From Gilbert and Sullivan:
On a tree by a river a little tom-tit
Sang "Willow, titwillow, titwillow!"
And I said to him, "Dicky-bird, why do you sit
Singing 'Willow, titwillow, titwillow'?"
"Is it weakness of intellect, birdie?" I cried,
"Or a rather tough worm in your little inside?"
With a shake of his poor little head, he replied,
"Oh, willow, titwillow, titwillow!"
He slapped at his chest, as he sat on that bough,
Singing "Willow, titwillow, titwillow!"
And a cold perspiration bespangled his brow,
Oh, willow, titwillow, titwillow!
He sobbed and he sighed, and a gurgle he gave,
Then he plunged himself into the billowy wave,
And an echo arose from the suicide's grave--
"Oh, willow, titwillow, titwillow!"
I've seen patricide employed as a noun as well and just assumed it was an archaic usage. Didn't occur to me that they might be contemporary until I noticed the definition of verbicide.
k
Funnily enough the other references to suicide in that dictionary are all to do with sport What? No
suicide blonde? I wondered at the phrase, used in an INXS song*, until I saw the phrase, with punchline, in a movie made in about 1930.
*
Suicide Blonde
Suicide blonde was the colour of her hair
Like a cheap distraction
For a new affair... http://www.lyricsdomain.com/lyrics/11964/
Now I feel just as sure as I'm sure that my name
Isn't Willow, titwillow, titwillow,
That 'twas blighted affection that made him exclaim
"Oh, willow, titwillow, titwillow!"
And if you remain callous and obdurate, I
Shall perish as he did, and you will know why,
Though I probably shall not exclaim as I die,
"Oh, willow, titwillow, titwillow!"
It's an affecting tale, and quite true. I knew the bird intimately. His devotion was something extraordinary.
Résumé
Razors pain you;
Rivers are damp;
Acids stain you;
And drugs cause cramp.
Guns aren't lawful;
Nooses give;
Gas smell awful;
You might as well live.
Dorothy Parker
German proverb on suicide: Why do it today, you can always do it tomorrow.
One of my favorite poems is about suicide.
I don't know remember who wrote it or where
I heard it.
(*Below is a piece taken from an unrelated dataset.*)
Simulation summary

PET-OMat-S (machine-learned potential) gives δ′-NTi₂ (biaxial ε_∥ = +1%, (001) plane) a cell volume per atom of 13.0 Å³/atom. Measurements on unstrained NTi2 (I41/amd) find a volume of 12.58 Å³/atom (diffraction). GGA-PBEsol gives SSe₃TeZn₅ [R3m] an elastic tensor component C13 of 37.33 GPa, an elastic tensor component C33 of 116.9 GPa, an elastic tensor component C44 of 24.41 GPa, a Poisson's ratio (Hill) of 0.304, a v_L (polycrystal) of 4.375 km s⁻¹ and a speed of sound (shear waves, polycrystal) of 2.321 km s⁻¹. vdW-DF3-opt2 gives HfSi [P63/mmc] a DOS near E_F (about ±0.2 eV) of 0.172 states/eV per atom. HSE predicts that HgMoRu [I4mm] has an elastic tensor component C13 of 121.7 GPa, an elastic tensor component C33 of 208.2 GPa, an elastic tensor component C44 of 74.54 GPa, a Poisson's ratio (Hill) of 0.286, a v_L (polycrystal) of 4.492 km s⁻¹ and a speed of sound (shear waves, polycrystal) of 2.458 km s⁻¹. HSE predicts that AlCu₂Nb₃ [P4/mmm] has a DOS near E_F (about ±0.2 eV) of 0.517 states/eV per atom. GGA-PBEsol predicts that CuGe₂LaZn [I4̄m2] (remark: without LO-TO splitting) has a highest optical phonon frequency at Γ of 239 cm⁻¹. r2SCAN+SOC gives Ge₂LaPdZn [I4̄m2] a cell volume per atom of 19.3 Å³/atom. HSE12 gives LaPtSi [I4₁md] (biaxial ε_∥ = -1.5%, (001) plane) (remark: doubtful) an E_strain of 4.969 meV atom⁻¹. r²SCAN predicts that Sc₃Si₅ [P6̄2m] has a lattice parameter a of 6.299 angstrom, a lattice constant c of 3.886 angstrom, a mass per unit volume of 3.423 g/cm3 and a mean NN distance of 2.546 angstrom. GGA-PBEsol predicts that BaInPtZn [R3m] (uniaxial strain ∥ [0001]: +1.5%, transverse dimensions constant) has a lowest optical phonon frequency at Γ (imaginary shown as negative) of 59.28 cm⁻¹. vdW-DF-C09 predicts that O₂S [P2₁2₁2₁] has a lowest optical phonon frequency at Γ (imaginary shown as negative) of 68.52 cm⁻¹. PET-MAD-S 1.6 (machine-learned potential) gives LaNSSr [R3m] a lowest optical phonon frequency at Γ (imaginary shown as negative) of 95.32 cm⁻¹, a Tr(κ_L)/3 at 300 K of 6.182 W/m-K, a phonon thermal conductivity κ_ph in the plane normal to c at 300 K of 6.272 W/m-K, a κ_L along the c axis at 300 K of 6.000 W/m-K and a lattice thermal conductivity (κ_xx + κ_yy + κ_zz)/3 at 300 K with one isotope per element of 6.204 W/m-K. r²SCAN predicts that WRu2Ni [I4/mmm] has a formation energy per atom of 0.04 eV per atom. r2SCAN0 predicts that Ca₄ClIN₂ [P6̄m2] (uniaxially strained by -1% along [112̄0]) has a theoretical VBM–CBM gap of 4.41 eV. r²SCAN gives CdSe [P63/mmc] (remark: doubtful: it includes the strain energy of another functional's geometry) a ΔE relative to the ZB phase of 139.8 meV atom⁻¹. r2SCAN+SOC predicts that layered hexagonal MgMoN₂ (uniaxial strain ∥ [0001]: +2%, transverse dimensions constant) has an E_strain of 6.469 meV atom⁻¹ and a uniaxial normal stress (compression negative) of 10.59 GPa. r²SCAN predicts that B20 CrSi has a cell volume per atom of 11.8 Å³/atom. In the lab, it shows a volume of 12.33 Å³/atom (diffraction). vdW-DF predicts that NiO₆V₂ [C2/m] (remark: doubtful: it includes the strain energy of another functional's geometry) has a formation energy per atom of -2.17 eV per atom. MACE-MPA-0 (machine-learned potential) gives RuPtGaAl [F-43m] a cell volume per atom of 14.0 Å³/atom. r2SCAN+D3(BJ) predicts that S₄Se₆Sn₄Ti [P3m1] (biaxial ε_∥ = +0.75%, (0001) plane) has a theoretical smallest valence-to-conduction band gap at the same k-point of 0.638 eV. GGA-PBEsol gives In₅N₃Sb₂ [R3̄m] (constrained to the In₅N₃As₂ lattice) a mean NN distance of 2.492 angstrom and an average nearest-neighbor distance at the 6-coordinate Sb site of 2.895 angstrom. r²SCAN predicts that BaCa2P2 [P-3m1] has a lattice parameter a of 4.772 angstrom, a lattice constant c of 7.852 angstrom, a mass per unit volume of 2.997 g/cm3 and a mean NN distance of 2.982 angstrom. PET-OMAD-S (machine-learned potential) gives In4PAs2Sb [P-4m2] (remark: without LO-TO splitting) a highest optical phonon frequency at Γ of 291 cm⁻¹. r²SCAN gives FeHf₃Rh₂ [P4/mmm] a formation energy per atom of -0.66 eV per atom. SCAN+rVV10 gives Al₂GaPt₉ [P3̄m1] a formation energy per atom of -0.75 eV per atom. r2SCAN+D3(BJ) gives Cl₇RbSc₂ [Cmmm] (biaxial ε_∥ = +1.5%, (001) plane) a static relative permittivity of 15.3. r2SCAN+rVV10 gives S₂Se₄WZr₂ [P3m1] a mass per unit volume of 6.025 g/cm3, a mean NN distance of 2.585 angstrom, a lattice parameter a of 3.614 angstrom, a lattice constant c of 18.18 angstrom and an average nearest-neighbor distance at the 6-coordinate W site of 2.534 angstrom. HSE predicts that Cl₄CsRb₂Tl [P2/m] has a theoretical smallest valence-to-conduction band gap at the same k-point of 5.228 eV, a polycrystalline shear modulus in the Voigt-Reuss-Hill approximation of 7.31 GPa, a polycrystalline Young's modulus (Hill) of 18.92 GPa, a Poisson's ratio (Hill) of 0.293, a v_L (polycrystal) of 2.651 km s⁻¹ and a speed of sound (shear waves, polycrystal) of 1.434 km s⁻¹. HSE gives Ba2Y2O5 [C2/m] a theoretical smallest valence-to-conduction band gap at the same k-point of 4.556 eV. PET-OMat-S+D3(BJ) (machine-learned potential) gives zircon-type O₄SiZr (biaxial ε_∥ = +1%, (110) plane) an E_strain of 2.084 meV atom⁻¹ and an average in-plane stress (σ_xx + σ_yy)/2 (tensile > 0) of 3.011 GPa. PET-MAD-S 1.6 (machine-learned potential) gives Mo₅Nb [P4/mmm] a lowest optical phonon frequency at Γ (imaginary shown as negative) of 91.34 cm⁻¹. LDA gives AsPPbZn [R3m] (constrained to the ZnSnPAs lattice) a theoretical VBM–CBM gap of 0.00 eV.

I've tried to find it on the
web, but no luck. It goes something like
To the Student Humorist, a Suicide at 30
We celebrate your ribald memory
oh dour-face youth who carved the mourner's bench
with knife of wit for weary eyes to see,
your agile turn of phrase designed to wrench
chuckles from teachers, chortles from the crowd,
your friends, your enemies in boredom's chains
eager to break their bondage, laugh aloud.
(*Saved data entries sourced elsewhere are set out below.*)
Simulation summary

NaBaYCl6 [P-31c, #163] was studied in r2SCAN+rVV10, where its quadrupole coupling size (Ba) equals 2.15 MHz, its highest NQR line (Ba) equals 1.08 MHz, its field gradient Vzz (Y) equals 0.009 ×10²¹ V/m², its field gradient's asymmetry (Y) equals 0.00, its field gradient Vzz (Cl) equals 3.78 ×10²¹ V/m² and its field gradient's asymmetry (Cl) equals 0.64.
Within DFT (r2SCAN), ScCuAu4 [P4/mmm, #123] is found to have a quadrupole coupling size (Cu) of 3.65 MHz and a highest NQR line (Cu) of 1.82 MHz.
Within DFT (r2SCAN), Au4InGaBi2 [P2/m] is found to have a quadrupole coupling size (Ga) of 29.4 MHz and a highest NQR line (Ga) of 14.7 MHz.
Within DFT (r2SCAN), double perovskite Ba2LuOsO6 is found to have a quadrupole coupling size (Lu) of 49.4 MHz, a highest NQR line (Lu) of 10.6 MHz, a field gradient Vzz (O) of 5.53 ×10²¹ V/m², a field gradient's asymmetry (O) of 0.04, a quadrupole coupling size (O) of 3.42 MHz and a highest NQR line (O) of 1.03 MHz.
Within DFT (r2SCAN), Ba2Ag3In4Al [P-4m2, #115] is found to have a quadrupole coupling size (Al) of 3.90 MHz and a highest NQR line (Al) of 1.17 MHz.
Cs2NaYSb2 [Ibam] was studied in r2SCAN+rVV10, where its quadrupole coupling size (Na) equals 1.66 MHz, its highest NQR line (Na) equals 0.949 MHz, its field gradient Vzz (Y) equals -4.81 ×10²¹ V/m², its field gradient's asymmetry (Y) equals 0.56, its field gradient Vzz (Sb) equals 9.99 ×10²¹ V/m² and its field gradient's asymmetry (Sb) equals 0.24.
Hf5Ge3B [P63/mcm, #193] was studied in DFT (r2SCAN), where its quadrupole coupling size (B) equals 0.720 MHz and its highest NQR line (B) equals 0.360 MHz.
NbVMn4 [F-43m, #216] was studied in DFT (r2SCAN), where its quadrupole coupling size (V) equals 0.897 MHz, its highest NQR line (V) equals 0.192 MHz, its field gradient Vzz (Mn) equals -1.95 ×10²¹ V/m², its field gradient's asymmetry (Mn) equals 0.36, its quadrupole coupling size (Mn) equals 15.5 MHz and its highest NQR line (Mn) equals 4.55 MHz.
SrLaCuGe3 [Fmmm] was studied in DFT (r2SCAN), where its quadrupole coupling size (La) equals 5.83 MHz, its highest NQR line (La) equals 1.15 MHz, its field gradient Vzz (Cu) equals 3.54 ×10²¹ V/m², its field gradient's asymmetry (Cu) equals 0.16, its quadrupole coupling size (Cu) equals 18.9 MHz and its highest NQR line (Cu) equals 9.47 MHz.
Within DFT (r2SCAN), double perovskite Sr2NdTaO6 is found to have a quadrupole coupling size (Ta) of 373 MHz and a highest NQR line (Ta) of 74.9 MHz.
Within DFT (r2SCAN), RuSb [Pnma, #62] is found to have a quadrupole coupling size (Sb) of 156 MHz and a highest NQR line (Sb) of 42.5 MHz.
Within DFT (r2SCAN), La2MgZn4Si3 [P-4m2, #115] is found to have a quadrupole coupling size (Mg) of 11.1 MHz and a highest NQR line (Mg) of 3.34 MHz.
Within DFT (r2SCAN), Ba2MnSe2F2 [P-4m2] is found to have a quadrupole coupling size (Mn) of 9.50 MHz, a highest NQR line (Mn) of 2.85 MHz, a field gradient Vzz (Se) of 11.3 ×10²¹ V/m² and a field gradient's asymmetry (Se) of 0.97.
Within r2SCAN+rVV10, OsOCl2 [Immm] is found to have a quadrupole coupling size (Cl) of 39.2 MHz and a highest NQR line (Cl) of 20.4 MHz.
K5BaZrAs4 [Cc, #9] was studied in r2SCAN+rVV10, where its quadrupole coupling size (Zr) equals 7.93 MHz and its highest NQR line (Zr) equals 2.19 MHz.
Zr3RhPd2Al3 [P-62m, #189] was studied in DFT (r2SCAN), where its quadrupole coupling size (Al) equals 0.364 MHz and its highest NQR line (Al) equals 0.099 MHz.
C17H17ClN2O [P-1, #2] was studied in r2SCAN+rVV10, where its quadrupole coupling size (Cl) equals 68.8 MHz and its highest NQR line (Cl) equals 34.5 MHz.
Within DFT (r2SCAN), ScTaFe2 [P4/mmm, #123] is found to have a quadrupole coupling size (Ta) of 638 MHz, a highest NQR line (Ta) of 136 MHz, a field gradient Vzz (Fe) of -0.33 ×10²¹ V/m² and a field gradient's asymmetry (Fe) of 0.48.
CoPdPt [Cmcm] was studied in DFT (r2SCAN), where its quadrupole coupling size (Pd) equals 38.1 MHz and its highest NQR line (Pd) equals 11.4 MHz.
Within r2SCAN+U+rVV10, KHgMnCl5 [C2/c] is found to have a quadrupole coupling size (Mn) of 12.2 MHz and a highest NQR line (Mn) of 3.40 MHz.
YbMn2Ge2 [I4/mmm, #139] was studied in DFT (r2SCAN), where its quadrupole coupling size (Ge) equals 43.7 MHz and its highest NQR line (Ge) equals 7.29 MHz.
Within r2SCAN+U, Li2Cu2(SO4)3 [C2/c, #15] is found to have a quadrupole coupling size (Cu) of 122 MHz and a highest NQR line (Cu) of 61.5 MHz.
Within DFT (r2SCAN), LaZrRh [P4/nmm, #129] is found to have a quadrupole coupling size (Zr) of 26.0 MHz, a highest NQR line (Zr) of 7.80 MHz, a field gradient Vzz (Rh) of 5.38 ×10²¹ V/m² and a field gradient's asymmetry (Rh) of 0.00.
Within r2SCAN+rVV10, C6H2O2F4 [P21/c, #14] is found to have a quadrupole coupling size (O) of 9.78 MHz and a highest NQR line (O) of 2.63 MHz.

I now recall your grin, reward for pains to lift the load,
to turn the fun side out, to poke the rib of joy , evoke a shout,
prick vanity's balloon, shoot greed's kite down.
Your pungent wit we savored for a while,
and even now, remembering, we smile.
k
She made a M*A*S*H out of that!
Dear TEd: I had both fun and frustration out of your post. I found a lot about Dorothy Parker I didn't know before. But what I did find makes me seriously doubt that she has any connection to M*A*S*H.
Prove me wrong.
Bill:
The movie is about a dentist who wants to commit suicide because he can no longer perform in the sack. The rest of the crew gives him a fake suicide pill in a funny and macabre scene during which is sung the song:
Suicide is painless
And brings on many changes....
It seemed to fit quite well with Parker's witticism.
If you have not seen the movie you owe it to yourself to rent it. I would put it in the top ten funniest movies of the last century.